Firth wrote four political pamphlets, all published in Norwich. The first, An address to the electors of Norwich . . . (1794), opposed war with France because it would harm trade, but in the rest he gave vent to a rigid and bitter toryism. In A letter to Edward Rigby . . . (1805) he complained that the mayor of Norwich had not celebrated the victory of Trafalgar enthusiastically enough. A letter to the Right Rev. Henry Bathurst . . . (1813) condemned the bishop of Norwich for advocating the end of civil disabilities for Roman Catholics and Protestant dissenters. The case of Ireland set at rest . . . (1825) attacked Robert Peel’s intended Irish reforms; it had been Peel, when under-secretary of state for War and the Colonies, who informed him of his dismissal from office. The fullest expression of Firth’s enduring hostility to Roman Catholicism was his book, Remarks on the recent state trials . . . (1818), which also argued for more severe punishment of traitors and more rigorous suppression of public disorder. He had returned to England with “joy in once more beholding this blessed Country,” as he wrote to Baldwin in 1812, but he found as much there to arouse his disapproval as he had in Upper Canada.
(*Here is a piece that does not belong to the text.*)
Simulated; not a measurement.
{"series": "Short-range repulsion between Sn and another atom", "what_changes": "the other atom's element", "about": "These values are gathered from the members' own records, and the series may have further members that aren't given here. A pair of members is compared in the methods that have both. The methods disagree on it if two put it in opposite orders, each by more than any stated margin, and it's otherwise too close to tell if one is within that margin. Signs are counted likewise. A percentage is null where the mean size is within the margin. Agreement between methods doesn't show that they're right.", "quantities": [{"quantity": "the closest approach at 10 eV, in Å", "methods_and_checks": [{"for": ["H", "He", "Be", "B", "C", "N", "O", "F", "Ne", "Na", "Mg", "Al", "Si", "P", "S", "Cl", "Ar", "K", "Ca", "Sc", "Ti", "Cr", "Mn", "Fe", "Co", "Ni", "Cu", "Zn", "Ga", "Ge", "As", "Se", "Br", "Kr", "Rb", "Sr", "Y", "Zr", "Nb", "Mo", "Ru", "Pd", "Ag", "Cd", "In", "Sn", "Sb", "Te", "I", "Xe", "Cs", "Ba", "La", "Lu", "Hf", "Ta", "W", "Re", "Os", "Ir", "Pt", "Au", "Hg", "Tl", "Pb", "Bi"], "about": "All-electron calculations in PySCF, spin-unrestricted, with scalar relativity (spin-free X2C), Gaussian nuclei, density fitting and no spin–orbit coupling. The basis is Dyall's uncontracted all-electron triple-zeta one, to which we added even-tempered diffuse functions, and d and f functions in its gaps. It has no counterpoise correction. Of the functionals, r²SCAN is the main one, and only ωB97M-V has a term for dispersion. At each distance r²SCAN searched the spins and the numbers of filled σ, π, δ and φ orbitals,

[Firth left no papers of his own, but his business correspondence with W. W. Baldwin, preserved in the latter’s papers at the MTRL and at PAC, MG 24, B 11, includes much personal and political comment. The course of his claims for fees is documented in the records of the Executive Council (PAC, RG 1, E3). His death certificate, dated 25 Feb. 1838, is in the GRO (London). The Norfolk Record Office (Norwich, Eng.) contains the administrative bond for his estate (Norwich Archdeaconry administrative bonds, 1838, no.5) and his daughter’s will (Norwich Consistory Court wills, 1839: f.321). Notices relating to Firth are in the Norfolk and Norwich Register, 1822; the Norfolk Chronicle: or, the Norwich Gazette, 28 March 1807; and the Norwich Mercury, 3 March 1838. Information with respect to his legal career is in Clarke’s new law list . . . , comp. Teesdale Cockell (London), 1820: 12, 24, 292; and in the volume for 1822. For secondary accounts see particularly Paul Romney, Mr Attorney: the attorney general for Ontario in court, cabinet, and legislature, 1791–1899 (Toronto, 1986), and also two works by W. R. Riddell: “William Firth: the third attorney-general of Upper Canada, 1807–1811,” Canadian Bar Rev. (Toronto), 1 (1923): 326–37, 404–17, and The bar and courts of the province of Upper Canada, or Ontario (Toronto, 1928). s.r.m.]